About this task:
Use the Scikit Learn notes to answer these questions.
1. What example do the notes give for reinforcement learning?
2. In what form does all data have to be in scikit learn?
3. Which library is SVC based on?

Exercise text:
*** Block opens ***

Scikit Learn¶
Introduction¶
- Common Notations in ML
X {collection of feature vector x}
y {collection of labels/target variables}
Theta model parameters
- Types of Machine Learning
- Based on Methods
Supervised vs Un Supervised
Semi-supervised {E.g. Google Photos clustering images based on Faces, then you just have to Tag a single instance per person}
Reinforcement Learning {E.g. AlphaGo - Agents, Environment, Action, Reward and Policy}
- Based on Output
Regression {Continuos}
Classification
Ranking
- Based on requirement for Updates
Batched {Offline}
- Online Algorithms
Receive data continuously {E.g. Ticker Data}
Out-of-core learning: Cannot fit entire dataset in Memory
Bad Data == Gradual Decline
Hence require continuos monitoring and if possible revert to older state of Model
- Few Example of ML Algorithms
- Supervised
kNN
Linear Regression
Logistic Regression
SVM
Decision Trees & Random Forest
Neural Networks
- Unsupervised
k-Means
Hierarchial Clustering Analysis
Expectation Maximization
Principal Component Analysis
Kernel PCA
Locally-Linear Embedding
t-SNE: t-distributed stochastic neighbor embedding
Apriori
Eclat
- Representation of data in scikit learn
All data has to be in form of NumPy matrix or Array
Input data in 2D matrix and size of the matrix: n_samples (number of rows), n_featres (number of columns)
Iris dataset is a classic dataset for machine learning in classification settings
sklearn.datasets has a few datasets that we can use for testing/training
When you have new dataset to study relation amongst attributes it might make sense to use Scatter Plots
dataset.fetch_ → autocomplete will get you list of all dataset available to scikit learn for download
- Basic Principles of Machine Learning
Every algorithm/model in scikit learn is is exposed via Estimator object (Each represented by a class).
Estimator parameter when it is instantiated e.g. model = LinearRegression(normalized=True)
Scikit learn separates model from data
Convention: Capital letters for matrices and lower cases letters for arrays/vectors
model.fit(X, y) used to train our model/algorithm
- Supervised Learning: Classification and Regression
Classification - output is discrete
Regression - output is continous
KNeighboursClassifier -> knn.fit, knn.predict
knn.predict_proba → gives probability distribution over output targets
Putting ? at the end brings up the documentation
SVC - Support Vector Machine Classifier (based on LibSVM)
Different models will produce different predictions
How to choose which model to choose? (This is best answer using Model validation)

*** Block closes ***

Extracted records:
*** Block opens ***

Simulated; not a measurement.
{"formula": "Li2Ca3Al", "space_group": "P-3m1", "property": "orbital make-up of the electronic states", "method": {"name": "r²SCAN, with Löwdin's projections of the states", "program": "our DFT code", "known_error": "In our tests on 61 crystals, our DFT code and VASP agreed within 0.05 eV on a centre and 1 point on a share nine times in ten, but another choice of orbitals often changes a share by 10 to 60% of itself, and typically moves a centre by 0.1 eV, or by 0.3 for an early metal's d and 0.7 for a metal's p."}, "notes": ["Our DFT code projects the states on free atoms' orbitals, made orthogonal by Löwdin's method, and our own script averages over energy, so counts and shares are approximate.", "A shell's centre is the mean energy of the middle 80% of its filled states, over all its element's atoms, and its marks are the means around their 10% and 90% points. Its count includes its share of the bonds, so a formally empty shell has one too.", "Energies are from the Fermi level, and states are counted down to −17 eV. A shell may have gaps between its marks, so its centre is a mean and needn't be a level. Weight in a distant band can pull a mark far out, and the centre too.", "Densities of states are of both spins, and are converged to about 5%, except beside narrow peaks and in dips. Those at the Fermi level are averaged over about 0.1 eV, so beside a steep edge they take in its tail.", "The rest of the states lies in shells that aren't named, such as most elements' outer s, or in no orbital, as between the atoms. Most metals' empty p shells aren't projected on, so their neighbours' counts and shares take in part of that weight.", "The empty d shell of Ca is projected on for the shares, and not for the counts.", "The d shell of Ca is wide enough to take in part of the neighbours' states, so its weight at the Fermi level can be too high."], "structure": {"cell": {"a": 5.437, "c": 13.543}, "sites": [["Li", "1a", 0, 0, 0], ["Li", "1b", 0, 0, 0.5], ["Li", "2d", "1/3", "2/3", 0.1776], ["Ca", "2c", 0, 0, 0.2617], ["Ca", "2d", "1/3", "2/3", 0.42], ["Ca", "2d", "1/3", "2/3", 0.9074], ["Al", "2d", "1/3", "2/3", 0.6646]], "relaxed_in": "r²SCAN", "starting_structure": "a calculated one from the Alexandria database"}, "values": {"filled_shells": {"Al 3p": {"electrons_per_atom": 3.6, "centre_eV": -1.05, "lower_mark_eV": -2.3, "upper_mark_eV": -0.3}}, "states_at_the_fermi_level_per_eV_per_atom": 0.6, "mean_states_per_eV_per_atom_in_ranges_from_the_fermi_level": {"−1.5 to 0 eV": 0.63, "−0.3 to 0 eV": 0.64, "0 to 0.3 eV": 0.59, "0 to 1.5 eV": 0.65}, "shares_at_the_fermi_level_percent": {"Ca 3d": 48, "Al 3p": 19, "the rest": 33}, "states_at_the_fermi_level_per_eV_per_atom_of_its_element": {"Ca 3d": 0.58, "Al 3p": 0.68}}, "ground_state": {"method": "r²SCAN", "program": "our DFT code", "energy_above_hull_meV_per_atom": 16, "magnetic_order": "none"}, "notes_on_the_results": {"notes": ["Within 1.5 eV of the Fermi level the density of states, per eV and atom and averaged over about 0.1 eV, is highest (0.96) at −0.55 eV. It stays above half of that from −1.03 to +0.42 eV. Within 1.5 eV of the Fermi level it is lowest (0.42) at −1.35 eV."]}, "run_times": {"this_property": ["Our DFT code, r²SCAN single point with density of states, 2 runs (12 atoms, 192 k-points, 980-point k-mesh for the density of states): 24 to 28 s each on 16 vCPUs (Intel Xeon).", "Of these, the runs added for the analysis of the shells (methods run: r²SCAN) used 7.5 vCPU-minutes.", "Of these, the runs added for the analysis of the Fermi level (methods run: r²SCAN) used 6.4 vCPU-minutes.", "A calculation may also rest on runs that weren't added for it."]}}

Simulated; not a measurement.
{"formula": "TlS", "space_group": "I4/mcm", "property": "band gap", "method": {"name": "HSE06, without phonons or spin–orbit coupling, but for the values that name the coupling", "program": "dft", "known_error": "In our tests on 150 semiconductors to which it gave 1 to 4 eV, HSE06 missed the measured gap by 0.3 eV on average, and was up to about 1 eV too narrow in ionic ones."}, "notes": ["HSE06's band edges were sought on its k-mesh, at points where the ground state's bands lie at or near their edges, and where its own levels pointed to a narrower gap. So a place that symmetry doesn't fix is usually taken from those bands, and is only rough.", "The change that spin–orbit coupling makes to the gap is from HSE06 made self-consistent with it.", "Coordinates of k are in the reciprocal axes of the conventional cell."], "values": {"band_gap_eV": 1.07, "gap_type": "indirect", "valence_top_at": "zone-boundary point k = (1, 0, 0)", "conduction_bottom_at": "near k = (0.5, 0.5, 0.26)", "least_direct_gap_eV": 1.48, "least_direct_gap_at": "zone-boundary point k = (1, 0, 0)", "band_gap_with_spin_orbit_eV": 1.04, "least_direct_gap_with_spin_orbit_eV": 1.24}, "measured": ["Measured: band gap 0.9 eV.", "Measured on TlS (α-NaFeO2 type, R-3m): optical gap 1.0 eV (normal conditions, approximate, optical absorption).", "Measured on TlS (TlS II, α-NaFeO2 type, R-3m): optical gap 1.0 eV (298 K, high-pressure phase retained at ambient pressure, uncertainty 0.1 eV, optical absorption)."], "structure": {"cell": {"a": 7.761, "c": 6.855}, "sites": [["Tl", "4a", 0, 0, 0.25], ["Tl", "4b", 0, 0.5, 0.25], ["S", "8h", 0.1745, 0.6745, 0]], "relaxed_in": "r²SCAN+rVV10", "starting_structure": "a measured one from the Crystallography Open Database"}, "ground_state": {"method": "r²SCAN+rVV10", "program": "dft", "energy_above_hull_meV_per_atom": 0, "band_gap_eV": 0.6, "band_gap_with_spin_orbit_eV": 0.58, "magnetic_order": "none"}, "run_times": {"this_property": ["HSE06 single point with band energies, 2 runs (8 atoms): 9 s (3×3×3 k-mesh, bands at 2 k-points) and 18 s (5×5×5 k-mesh, bands at 5 k-points) on 16 vCPUs (AMD EPYC).", "HSE06+SOC single point with band energies (8 atoms, 3×3×3 k-mesh, bands at 2 k-points): 49 s on 16 vCPUs (AMD EPYC).", "Together these used 20 vCPU-minutes."]}}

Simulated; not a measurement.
{"series": "Adsorption of the compounds MCl4 on a free monolayer of WSe₂", "what_changes": "the central atom M", "about": "These values are gathered from the members' own records, and the series may have further members that aren't given here. A pair of members is compared in the methods that have both. The methods disagree on it if two put it in opposite orders, each by more than any stated margin, and it's otherwise too close to tell if one is within that margin. Signs are counted likewise. A percentage is null where the mean size is within the margin. Agreement between methods doesn't show that they're right.", "quantities": [{"quantity": "adsorption energy, in eV", "methods_and_checks": ["Plane-wave PAW DFT, with one adsorbate in a periodic slab's cell. A learned potential proposed the poses, r²SCAN+rVV10 relaxed the best, and the other functionals took its lowest structure, which they relaxed again on metals and left as it was elsewhere, so another form may be lower in them. Each value is for the lowest structure found in which the adsorbate stays whole, counted from the clean slab and the free adsorbate, and is negative for binding. A member that reacted in every start has no such value, and is missing. Reactions weren't searched for and no barrier was calculated, so a member with no remark on a lower product may be only metastable too. Members can also differ in their cell, as each one's coverage shows, and unlike surfaces in their slab's thickness and in how fully they're ended."], "members": [{"member": "SiCl4", "note": "0.7 per nm²; no bond to the surface; its class is unchecked against measurements", "r²SCAN+rVV10": -0.38, "rev-vdW-DF2": -0.35, "RPBE-D3": -0.46, "HSE06-D3": -0.67, "ωB97M-V": -0.48}, {"member": "TiCl4", "note": "0.7 per nm²; no bond to the surface; its class is unchecked against measurements", "r²SCAN+rVV10": -0.42, "rev-vdW-DF2": -0.39, "RPBE-D3": -0.52, "HSE06-D3": -0.77, "ωB97M-V": -0.51}, {"member": "ZrCl4", "note": "0.7 per nm²; no bond to the surface; its class is unchecked against measurements", "r²SCAN+rVV10": -0.46, "rev-vdW-DF2": -0.41, "RPBE-D3": -0.54, "HSE06-D3": -0.85, "ωB97M-V": -0.57}, {"member": "HfCl4", "note": "0.7 per nm²; no bond to the surface; its class is unchecked against measurements", "r²SCAN+rVV10": -0.45, "rev-vdW-DF2": -0.41, "RPBE-D3": -0.54, "HSE06-D3": -0.83, "ωB97M-V": -0.56}], "agreement": {"margin": 0.05, "all methods": {"on_each_member's_sign": {"agree": 4, "disagree": 0}, "on_each_pair's_order": {"agree": 2, "disagree": 0, "too_close_to_tell": 4}}, "rev-vdW-DF2 against r²SCAN+rVV10": {"on_each_member's_sign": {"agree": 4, "disagree": 0}, "on_each_pair's_order": {"agree": 2, "disagree": 0, "too_close_to_tell": 4}, "mean_difference": 0.0375, "mean_absolute_difference_as_percent_of_the_mean_size": 8.8, "mean_absolute_difference_in_changes_between_members_as_percent_of_their_mean_size": null}, "RPBE-D3 against r²SCAN+rVV10": {"on_each_member's_sign": {"agree": 4, "disagree": 0}, "on_each_pair's_order": {"agree": 2, "disagree": 0, "too_close_to_tell": 4}, "mean_difference": -0.0875, "mean_absolute_difference_as_percent_of_the_mean_size": 20.5, "mean_absolute_difference_in_changes_between_members_as_percent_of_their_mean_size": null}, "HSE06-D3 against r²SCAN+rVV10": {"on_each_member's_sign": {"agree": 4, "disagree": 0}, "on_each_pair's_order": {"agree": 2, "disagree": 0, "too_close_to_tell": 4}, "mean_difference": -0.352, "mean_absolute_difference_as_percent_of_the_mean_size": 82.5, "mean_absolute_difference_in_changes_between_members_as_percent_of_their_mean_size": null}, "ωB97M-V against r²SCAN+rVV10": {"on_each_member's_sign": {"agree": 4, "disagree": 0}, "on_each_pair's_order": {"agree": 2, "disagree": 0, "too_close_to_tell": 4}, "mean_difference": -0.102, "mean_absolute_difference_as_percent_of_the_mean_size": 24.0, "mean_absolute_difference_in_changes_between_members_as_percent_of_their_mean_size": null}}}]}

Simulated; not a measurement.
{"formula": "SnV4O12", "space_group": "C2", "property": "effective masses", "method": {"name": "r²SCAN without spin–orbit coupling or phonons, as the bare bands' conductivity masses, averaged over each edge's carriers at 300 K", "program": "The DFT code and BoltzTraP2 26.3.1"}, "notes": ["A carrier's mass is the harmonic mean over directions.", "The distance to the next band is the least at one k-point, among the states within 0.1 eV of the edge.", "A density-of-states mass gives the effective density of states at 300 K, and can lie under the conductivity mass where a band isn't parabolic.", "Coordinates of k are in the reciprocal axes of the conventional cell.", "The remaining notes are on the crystal's structure and ground state.", "In our tests on thirteen oxides of pentavalent V, the gap in r²SCAN was from 13% narrower than the measured one to 30% wider, and more often wider."], "caution": "Some of these results are doubtful; see the notes after them.", "values": {"electron_mass_mₑ": 6.9, "electron_masses_by_direction_mₑ": {"at 31° from a": 4.1, "along b": 10, "at 31° from the normal to the ab plane": 11}, "electron_density_of_states_mass_mₑ": 12, "effective_density_of_conduction_states_at_300_K_per_cm3": 1.1e+21, "conduction_bottom_at": "near k = (0.81, 0.04, −0.15)", "distance_to_the_next_conduction_band_eV": 0.02, "hole_mass_mₑ": 8.9, "hole_masses_by_direction_mₑ": {"at 19° from the normal to the bc plane": 5.2, "along b": 10, "at 19° from c": 22}, "hole_density_of_states_mass_mₑ": 7.5, "effective_density_of_valence_states_at_300_K_per_cm3": 5.1e+20, "valence_top_at": "Γ", "distance_to_the_next_valence_band_eV": 0.03}, "structure": {"cell": {"a": 10.219, "b": 8.897, "c": 5.867, "beta": 110}, "sites": [["Sn", "2a", 0, -0.0071, 0], ["V", "4c", 0.1966, 0.3287, 0.9781], ["V", "4c", 0.209, 0.5084, 0.4951], ["O", "4c", 0.1163, -0.0001, 0.3557], ["O", "4c", 0.1297, 0.8295, 0.9466], ["O", "4c", 0.1349, 0.4262, 0.7041], ["O", "4c", 0.1332, 0.1519, 0.9425], ["O", "4c", 0.1496, 0.4215, 0.198], ["O", "4c", 0.1667, 0.6805, 0.4633]], "relaxed_in": "r²SCAN", "starting_structure": "a calculated one from the Materials Project"}, "ground_state": {"method": "r²SCAN", "program": "dft", "energy_above_hull_meV_per_atom": 37, "magnetic_order": "none"}, "notes_on_the_results": {"on_the_method": {"known_error": "We have no test on bands as narrow as its electrons' and holes', whose masses depend strongly on the functional, and whose real carriers often hop as small polarons."}}, "run_times": {"this_property": ["r²SCAN single point with band energies, 4 runs (17 atoms, 36 k-points): from 7 s (bands at 66 k-points) to 27 s (bands at 300 k-points) on 16 vCPUs (AMD EPYC), summing to 83 s.", "r²SCAN single point with band energies, 2 runs (17 atoms, 36 k-points): 8 s (bands at 1 k-point) and 11 s (bands at 16 k-points) on 4 vCPUs (AMD EPYC).", "BoltzTraP2, band interpolation and Boltzmann transport (17 atoms, 10 bands, 342 irreducible k-points): 11 s on 4 vCPUs (AMD EPYC).", "Together these used 24 vCPU-minutes."]}}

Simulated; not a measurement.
{"formula": "CoPt6Ge", "space_group": "Fmmm", "property": "altermagnetism and spin splitting", "method": {"name": "r²SCAN", "program": "dft", "known_error": "Its classing of a given order agreed with a second analysis for all 137 antiferromagnets in our tests, so it is as sure as the calculated order and structure."}, "notes": ["In the calculated order, spins are opposed in all of the Co–Co pairs at 4.51 Å and in none at 5.46 Å. The real crystal's pattern can be another.", "The values leave out spin–orbit coupling.", "The remaining notes are on the crystal's structure and ground state.", "r²SCAN puts the magnetic metals Cr, Fe and Co too low in energy beside many of their compounds, so one that has been made can seem unstable, most of all where that element is among its competing phases.", "r²SCAN can give a metal moments that are too large, or that the real one lacks, and can choose the wrong order."], "structure": {"cell": {"a": 5.462, "b": 7.179, "c": 12.111}, "sites": [["Co", "4a", 0, 0, 0], ["Pt", "8i", 0, 0, 0.2474], ["Pt", "16j", 0.25, 0.25, 0.1154], ["Ge", "4b", 0, 0, 0.5]], "relaxed_in": "r²SCAN", "starting_structure": "a calculated one from the Alexandria database"}, "values": {"is_altermagnet": false, "largest_spin_moment_within_a_sphere_μB": 2.09}, "ground_state": {"method": "r²SCAN", "program": "dft", "energy_above_hull_meV_per_atom": 112, "magnetic_order": "antiferromagnetic"}, "notes_on_the_results": {"notes": ["It isn't an altermagnet, since a translation takes one spin's atoms to the other's, which makes the two spins' bands the same at every k-point. None of the orders that were searched is one."]}}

*** Block closes ***

Solution for this problem:
1. AlphaGo
2. A NumPy matrix or array
3. LibSVM